Monday, March 28, 2011

What Works for Schools

I just finished reading the book Waiting for Superman: How We Can Save America’s Failing Public Schools, a companion to the recent documentary, which I haven’t seen. The book is actually a series of essays, the first two by the producers of the documentary about why they made the film and how they made editorial decisions, sort of a behind-the-scenes look. The rest are by various educators, some better than others.

Full disclosure: I am not a champion of public schools. I homeschooled for the last ten years of my kids’ K-12 years, and while I realize that may not be the solution for everybody (maybe for not more than 10%), it not only worked for us, we thrived as homeschoolers—teachers and students. Family benefits were beyond expectation, and I wouldn’t have given it up.

I can give a pro-homeschool lecture another day (believe me, I can!) But today I just want to note a few things from the book, about what we do know that works.

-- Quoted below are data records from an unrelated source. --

| formula | symmetry | case | theory | remark | result |
|---|---|---|---|---|---|
| Y2AgCu4Ga3 | P-4m2 | V_Y⁰ defect, supercell of 30 atoms | HSE06 | - | density of states within about 0.4 eV of the Fermi level 0.415 states/eV per atom |
| HfNb3O8 | R-3m | N_O defect (site 1 of 4), x_N = 12.5% | SCAN+rVV10 | doubtful: the average over energy may be far from the value at the Fermi level itself, and can even change the other way | density of states within about 0.4 eV of the Fermi level 0.736 states/eV per atom |
| NbRuCo4 | F-43m | - | vdW-DF-C09 | - | density of states within about 0.4 eV of the Fermi level 1.439 states/eV per atom; spin polarisation near the Fermi level -35.69 %; largest spin moment on one atom 1.260 μB |
| Zr2IrPt3Si4 | P-4m2 | Ir_Zr⁰ defect, supercell of 40 atoms | PBEsol | - | density of states within about 0.4 eV of the Fermi level 0.325 states/eV per atom |
| Hf2PbC MAX phase | - | N_C defect, site fraction 1/8 | HSE06 | - | density of states within about 0.4 eV of the Fermi level 0.329 states/eV per atom |
| Sc2InS4 | I41/amd | - | optB88-vdW | - | density of states within about 0.4 eV of the Fermi level 0.411 states/eV per atom |
| nine-layer rhombohedral BaRuO3 | - | As_Ru defect (site 2 of 2), site fraction 1/6 | r²SCAN | - | density of states within about 0.4 eV of the Fermi level 0.526 states/eV per atom |
| Sr3Zn11 | C2/m | O_i⁰ defect, supercell of 28 atoms | r²SCAN | - | density of states within about 0.4 eV of the Fermi level 0.336 states/eV per atom |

First, what doesn’t work: the following table shows what we’ve been spending money on that has failed to result in better student achievement
(p. 91):

Public School Resources in the United States, 1960-2007
                                                                                    1960       1980       2000          2007
Pupil-teacher ratio                                                       25.8        18.7        16.0           15.5
Percentage of teachers with master’s degree
            Or higher                                                          23.5        49.6        56.8           n/a
Median years of teacher experience                            11            12           14              n/a
Real expenditure/student (2007-2008 dollars)          $3,170      $6,244     $10,041   $11,674

So, smaller class sizes, teachers with additional education levels, teachers with greater experience, and simply more dollars per student—none of these, as policy, has yielded any positive benefit.

So what does? In his essay “What Really Makes a Super School?” Jay Mathews uses two examples: Garfield High School in East Los Angeles, where Jaime Escalante (subject of the 1988 movie Stand and Deliver) taught, and the charter school network KIPP (Knowledge Is Power Program).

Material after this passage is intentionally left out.